Following my previous post on a version of Wikipedia for Windows Mobile improved from the original Pocket Wikipedia 1.0 version by free-soft.ro, I decided to find a MobiPocket (PRC) version, to read on my Blackberry phone, Unfotunately I could not find a usable version – many versions I found, including PRC, are incomplete, with images stripped off, and not suitable for mobile viewing. There is also an expensive Wikipedia software for most mobile platforms. TomeRaider also offers a few free versions of wikipedia (with images, and compact without images around 50MB) of Wikipedia in its propietary format. As none of these suit my needs, I decided to go ahead with creating my own PRC version of Wikipedia.
The article database
I decided to use the same article database (Wikipedia.wi) as Pocket Wikipedia 1.0, which turns out to be the 2007 School Wikipedia selection. Although the source code was never released, the binary was not obfuscated and after a bit of decompiling using .NET Reflector, I was able to extract the articles and images from the 180MB SevenZip-compressed database.
Building the PRC ebook
My first thought was to rely on the MobiPocket Creator user interface. However, its UI is terrible – there is no way to add multiple HTML/image files at a time, you have to add them one by one. Even if drag and drop is supported, the application stops responding when a lot of files are added. I then decided to create the OPF file myself, then feed it into mobigen or kindlegen in order to create the final PRC file.

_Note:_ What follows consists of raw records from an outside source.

Simulation summary

1. perovskite compound DyAlO3, equilibrium Pnma lattice, pseudocubic axes a, b, c from shortest to longest: r²SCAN+rVV10 (remark: this method missed its lab check) soft-mode frequency along the a axis 211 1/cm, b-axis soft-mode frequency 216 1/cm, frequency of the c-polarised soft phonon 216 1/cm, soft-mode fraction of the ionic dielectric constant along a 0.64, soft-mode fraction of the ionic dielectric constant along b 0.32, soft-mode fraction of the ionic dielectric constant along c 0.32
2. a-InGaZnO4 (low density, 4.75 g/cc), O atom (bonded to 1 In, 1 Ga and 2 Zn; 3.26 Å from the defect) at interstitial H (charge +1; as a hydroxyl; nearest metals Zn at 2.3 Å, Zn at 2.4 Å, In at 2.6 Å, Zn at 2.7 Å and Ga at 2.9 Å): r²SCAN (remark: not checked against measurements; a learned potential made the glass; without the cell's charged background, about 0.2 eV higher per unit of positive charge; with the core hole its sign may differ) initial-state O 1s core-level shift (CLS) from the mean O binding energy in the defect-free film 0.46 eV, initial-state O 1s core-level binding energy shift relative to the same atom in the defect-free structure 0.13 eV
3. amorphous indium-gallium oxide (3:1 In:Ga), O atom (bonded to 2 In and 2 Ga at 1.88 to 2.31 Å), melt-quench model no. 1, without defects: r²SCAN with semicore states (remark: such values missed their lab check; a learned potential made the glass) ¹⁷O quadrupolar coupling constant C_Q 2.60 MHz
4. zinc-blende aluminum phosphide (F-43m, #216), As_i: r²SCAN (remark: the guest may have taken a host atom's site) nearest-neighbour As–P distance, charge state +3 2.35 Å
5. α-quartz SiO2(0001) with 9.7 geminal silanols per nm², etch step (*O)Si(OH)3 + HCOOH(g) → *OH + Si(OCHO)(OH)3(g) (HCOOH breaking the last Si-O back bond; once the site has reacted with 1 H2O), 1.44 nm² cell: r²SCAN+rVV10 (remark: this method missed its lab check on barriers) activation barrier relative to the adsorbed state 2.11 eV, energy of the TS referenced to the separated reactants 1.35 eV, Ea,rev (from the adsorbed products) 1.58 eV
6. silicon, C_Si-C_i, minimum-energy configuration at every charge state: DD-r²SCAN (remark: the spin is unsure) (0/-1) acceptor level above the valence band 1.07 eV, pressure coefficient of ε(0/-1) − EV -13 meV/GPa, ∂(E_CBM − ε(0/-1))/∂P -4 meV/GPa
7. BH2Cl_ads on molybdenum (110): detailed balance with unit sticking on rev-vdW-DF2 (remark: this method missed its lab check on binding energies) desorption rate constant at 200 °C, log10(k/s⁻¹) -11.4, desorption rate constant at 300 °C, log10(k/s⁻¹) -6.4, desorption rate constant at 400 °C, log10(k/s⁻¹) -3.0
8. 4H-silicon carbide, Mg_Si-V_C, 4H polytype, charge -1, spin 1/2, on the hexagonal site of C and the quasi-cubic site of Si, about Cs symmetry, nucleus: Si with 4 C at 1.88 to 1.89 Å, 6.26 Å from the atom with the most spin, mean of 2 alike: PBEsol on HSE06 geometries Voronoi atomic spin population ρ 0.011 electrons
9. polar orthorhombic (Pca21) HfO2 with Si on 6.25% of the cation sites, Hf30Si2O64 SQS (one configuration), (001) film strained biaxially by -1%, collective polarization reversal with role reversal of polar and spacer layers: r²SCAN+rVV10 (remark: not checked against measurements) ferroelectric switching barrier 45.3 meV per formula unit, ΔE(reversed − initial), same dopant site occupancy -1.4 meV per formula unit, Ps along c (ΔP/2) 45.2 μC cm⁻²
10. gas-phase reaction ZrCp(OiPr)3 → ZrCp(OH)(OiPr)2 + propene: PBE0-D3(BJ) (remark: not checked against measurements) HTS − H_reactants at 298 K, single step 259.3 kJ mol⁻¹, entropy change from reactants to transition state at 298 K and 1 bar, one step -5 J/(mol K)
11. heavily B-doped 4H-SiC (P6_3mc) with 2.78% substitution on the Si sublattice (1.3×10²¹ cm⁻³), r2SCAN cell dimensions of the dopant-free crystal, periodic neutral dopants, h site 4-fold coordinated by C, local point group 3m, spin-orbit effects excluded: HSE06 on r²SCAN geometries (remark: this method missed its lab check; another form is close in energy, and other methods may prefer it) conductivity effective mass of the undoped host with the same number of holes in the rigid-band model 1.03 m_0, rigid-band unscreened plasma energy of the pristine host at equal hole density 1.34 eV
12. cubic scandium trialuminide (Pm-3m, #221), free-standing (110) slab, 0.72 nm thick,, 5 atomic layers, Al-terminated on both sides, ordered N adlayer of 4.2 atoms/nm² on the top surface, T = 300 K, transport along [1-10]: RPBE on rescaled r²SCAN geometries (remark: not checked against measurements) width-normalized ballistic conductance at ΔEF = -0.2 eV 3.08 G₀/nm, width-normalized ballistic conductance at ΔEF = -0.1 eV 3.61 G₀/nm, width-normalized ballistic conductance at ΔEF = +0.1 eV 3.38 G₀/nm, width-normalized ballistic conductance at ΔEF = +0.2 eV 3.24 G₀/nm
13. amorphous HfO2 with 6.7 OH per nm², C atom (bonded to 3 H and In; one of 3 alike) of intact adsorbed InMe3, coverage 0.84 per nm²: PBEsol ΔSCF on r²SCAN+rVV10 geometries (remark: its lab check passed, but had no case like this; one small patch, and a learned potential made the glass) C 1s core-electron binding energy (CEBE) from the adsorbate-free substrate's vacuum level on a scale anchored to one measured line 287.36 eV
14. aqueous oxidation of the Si-H bond of Si(OSiH3)(SiH3)(OH)-H (a cluster model of silicon with oxygen) by H2O2, explicit solvation by 3 extra waters, 1 molar etchant, oxidation in more than one elementary step: ωB97M-V/SMD//B3LYP-D4 (remark: this method missed its lab check) gas-phase electronic component of the free-energy barrier at 25 °C 4.7 kJ mol⁻¹, implicit-solvent correction to the activation free energy at 25 °C 54.0 kJ mol⁻¹, ΔZPE‡ at 25 °C 1.2 kJ mol⁻¹, thermal correction to ΔH‡ at 25 °C (ZPE not included) -5.1 kJ mol⁻¹, -TΔS term in the Gibbs free energy barrier at 25 °C 64.1 kJ mol⁻¹
15. gas-phase dissociative ionization e⁻ + TiCpCl2 → TiCpCl⁺ + Cl + 2 e⁻: CCSD(T)//ωB97X-D3(BJ) (remark: not checked against measurements) thermochemical threshold Eth(0 K) 11.33 eV
16. electron-impact ion-pair formation from gas-phase AlCl(OH2) giving Al(OH2)⁺ and Cl⁻: r²SCAN-D4//ωB97X-D3(BJ) (remark: not checked against measurements) thermochemical threshold Eth(0 K) 6.80 eV
17. amorphous gallium-zinc oxide (1:1 Ga:Zn), O atom (bonded to 2 Ga and 1 Zn at 1.81 to 1.96 Å), melt-quench model no. 2, without defects: r²SCAN (remark: such values missed their lab check; a learned potential made the glass) ¹⁷O quadrupolar coupling constant C_Q 5.06 MHz, η (EFG) 0.43
18. YH2(NH2) → YH2 + NH2 (gas phase): B2GP-PLYP-D3(BJ)//ωB97X-D3(BJ) (remark: not checked against measurements) bond cleavage energy at 0 K 4.35 eV
19. gas-phase dissociative ionization e⁻ + ZrF4(NMe3) → ZrF4⁺ + NMe3 + 2 e⁻: r²SCAN-D4//ωB97X-D3(BJ) (remark: not checked against measurements) thermochemical threshold Eth(0 K) 14.58 eV
20. gaseous SnH2(vinyl), name: dihydrido(vinyl)tin: binary-encounter-Bethe (BEB) theory on Hartree-Fock orbitals with an ωB97M-V threshold (remark: not checked against measurements) total cross section for ionization by electron impact at 50 eV 9.75 Å², total cross section for ionization by electron impact at 70 eV 9.84 Å², total cross section for ionization by electron impact at 100 eV 9.19 Å², total cross section for ionization by electron impact at 200 eV 6.88 Å², total cross section for ionization by electron impact at 500 eV 3.86 Å², total cross section for ionization by electron impact at 1000 eV 2.30 Å²
21. cubic tungsten (Im-3m, #229), copper replacing tungsten at the pure edge (1/2)⟨111⟩ dislocation, dislocation with b = 1/2⟨111⟩ lying along ⟨112⟩ in the (110) slip plane, defect–image distance 7.7 Å along the line: GGA-PBEsol (remark: the same calculation in r2SCAN missed its lab check) defect–dislocation binding energy, positive for attraction 1.46 eV
22. RuAl(110) (clean surface), surface Ru atom (bonded to 6 Al and 4 Ru, and to Ga of the adsorbate; level with the adsorbate-free surface's top heavy atom) beside reacted GaCl3 (split into ClGa (on Ru) and 2 × Cl (on Al and Ru)), coverage = 1.00/nm2: r²SCAN ΔSCF on r²SCAN+rVV10 geometries (remark: its lab check passed, but had no case like this; other products may be lower) ruthenium 3d5/2 core-electron binding energy shift (ΔCEBE) from the same level in the substrate 0.01 eV, initial-state Ru 3d5/2 chemical shift referenced to the substrate signal 0.03 eV, Ru 3d5/2 final-state shift vs. the substrate line -0.02 eV
23. gas-phase dissociation Rh(MeCp)(CO)2 → Rh(MeCp)(CO) + CO: r²SCAN-D4//ωB97X-D3(BJ) (remark: not checked against measurements; a ground state's spin is unsure) bond cleavage energy at 0 K 2.56 eV
24. clean (0001) surface of ruthenium, trimethylaluminium adsorbed, cell footprint 1.01 nm²: optB88-vdW//r²SCAN+rVV10 (remark: not checked against measurements) adsorption energy for molecular (undissociated) adsorption, negative if favorable -1.68 eV
25. β-silicon nitride, V_N, N site in a shell of 3 Si, mean radius 1.73 Å, charge states +1 and 0 with net moments of 0 μB and 1 μB respectively: HSE (remark: such energies were too low in their lab check) vertical optical emission energy, conduction band to defect, charge +1 before capture 1.78 eV, vertical photoionization energy for electron emission from charge state 0 3.95 eV, vertical emission energy for radiative capture of a hole by the defect in charge state 0 1.82 eV, vertical photoionization energy for hole emission from charge state +1 3.99 eV
26. gas-phase dissociative ionization e⁻ + Ru(EtCp)Et(CO)2 → Ru(EtCp)(CO)2 + C2H5⁺ + 2 e⁻: PBE0-D3(BJ)//ωB97X-D3(BJ) (remark: not checked against measurements) thermochemical threshold Eth(0 K) 10.27 eV
27. amorphous indium-zinc oxide (1:1 In:Zn), In atom (bonded to 5 O; to 6 O without the defect; 2.69 Å from the defect) at an O vacancy (charge 0; the missing O was bonded to 3 In; nearest metals In at 1.8 Å, In at 1.9 Å, In at 2.7 Å, Zn at 3.0 Å and Zn at 3.3 Å): r²SCAN (remark: not checked against measurements; a learned potential made the glass; with the core hole its sign may differ) initial-state In 1s core-level shift (CLS) from the mean In binding energy in the defect-free film 0.16 eV, initial-state In 1s core-level binding energy shift relative to the same atom in the defect-free structure 0.27 eV
28. hydroxylated α-Al2O3(0001) surface with 15.3 bridging OH groups per nm², C atom (in C5HF6O2, which has no bond to the surface; bonded to 3 F and C; one of 2 alike) of reacted hexafluoroacetylacetone (enol) (split into C5HF6O2 (with no bond to the surface) and H (on O)), coverage = 0.73/nm2: r²SCAN ΔSCF on r²SCAN+rVV10 geometries (remark: not checked against measurements; other products may be lower) C 1s core-level shift (CLS) referenced to C in gas-phase hfacH bound to 3 F and C with bond lengths to heavy atoms of 1.32, 1.34, 1.35 and 1.54 Å -2.25 eV, initial-state part of the C 1s shift (relative to C bonded to 3 F and C in gaseous Hhfac, 1.32, 1.34, 1.35 and 1.54 Å from its heavy neighbours) -1.43 eV, final-state (screening) part of the C 1s shift (relative to C bonded to 3 F and C in gaseous Hhfac, 1.32, 1.34, 1.35 and 1.54 Å from its heavy neighbours) -0.82 eV
29. Hf in place of one Ni atom 0.5 Å below the Ni/Si-terminated NiSi(111) surface, axes b < a < c: r²SCAN+rVV10 on rescaled rev-vdW-DF2 geometries (remark: the same calculation in rev-vdW-DF2 missed its lab check on pure metals; metastable, as a structure with a displaced host atom lies lower; reference state: metastable, as a structure with a displaced host atom lies lower) E_segr from a like site at 4.0 Å depth to this site (negative if exothermic) -2.00 eV
30. pre-reaction complex of the gas-phase oxidative addition Rh(CH2CHCH2)(CO) + Si2H6 → Rh(CH2CHCH2)(SiH3)2(CO), calculated as a singlet: ωB97M-V//ωB97X-D3(BJ) (remark: not checked against measurements) enthalpy at 298 K with respect to the infinitely separated reactants -142.4 kJ mol⁻¹
31. F at the Σ9 (221)[1-10] symmetric tilt grain boundary in fcc Rh, one solute atom per 0.87 nm²: r²SCAN (remark: not checked against measurements; the host has moments that may be an artifact) ΔE_seg,FS from substitutional bulk Rh, solute in as-cleaved position, negative if bound -3.15 eV
32. pair of neutral Sc and Se atoms in vacuum, lowest state found, a positive value means Se is the positive end of the dipole: scalar-relativistic r²SCAN electric dipole moment at an internuclear distance of 1.2 Å -0.94 D, electric dipole moment at an internuclear distance of 1.3 Å 0.30 D, electric dipole moment at an internuclear distance of 1.4 Å -0.91 D, electric dipole moment at an internuclear distance of 1.5 Å -1.91 D, electric dipole moment at an internuclear distance of 1.6 Å -2.74 D, electric dipole moment at an internuclear distance of 1.8 Å -3.74 D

The source code to extract the articles and create the OPF file was written in .NET and can be downloaded here. Once the OPF is created, as there are more than 5000 articles and 24,000 images, kindlegen/mobigen takes more than 15 minutes on a 3Ghz processor to create the final PRC file.
Some of the articles contain Unicode characters (for example, various currency symbols) but were extracted and saved in ASCII format. I have tried various methods in System.Text.Encoding to convert to Unicode before saving without success. The only resolution I found is to use UTFCast Express (freeware) to convert the HTML files to Unicode before feeding them into kindlegen/mobigen.
The product: Wikipedia on a 214MB PRC file
The final compressed PRC file can be downloaded here. It’s a multi-part RAR file, so you will need to download both parts to the same directory and use WinRar to extract the PRC file.
It contains all articles and images as in the original version, with a subject list, and an index where the titles of all articles can be looked up. As the title list is generated automatically by guessing the few words of the article, there are cases where the title are not retrieved properly, which can be resolved by editing the index manually in the OPF file before calling kindlegen to generate the PRC file.
Due to the large file size, some desktop versions of MobiPocker ebook reader may fail to open the file due to a Win32 exception. Mobile versions, in particular Blackberry and Windows Mobile, seem to open the PRC file properly.
UPDATE (8 Oct 2010): A Vietnamese reader has used my instructions to create an improved version of the Wikipedia ebook in PRC format. The new version, which fixes some font problems and has improved search support, can be downloaded here and here. It’s a multi-part RAR file, so you will need to download both parts to the same directory and use WinRar to extract the original PRC file.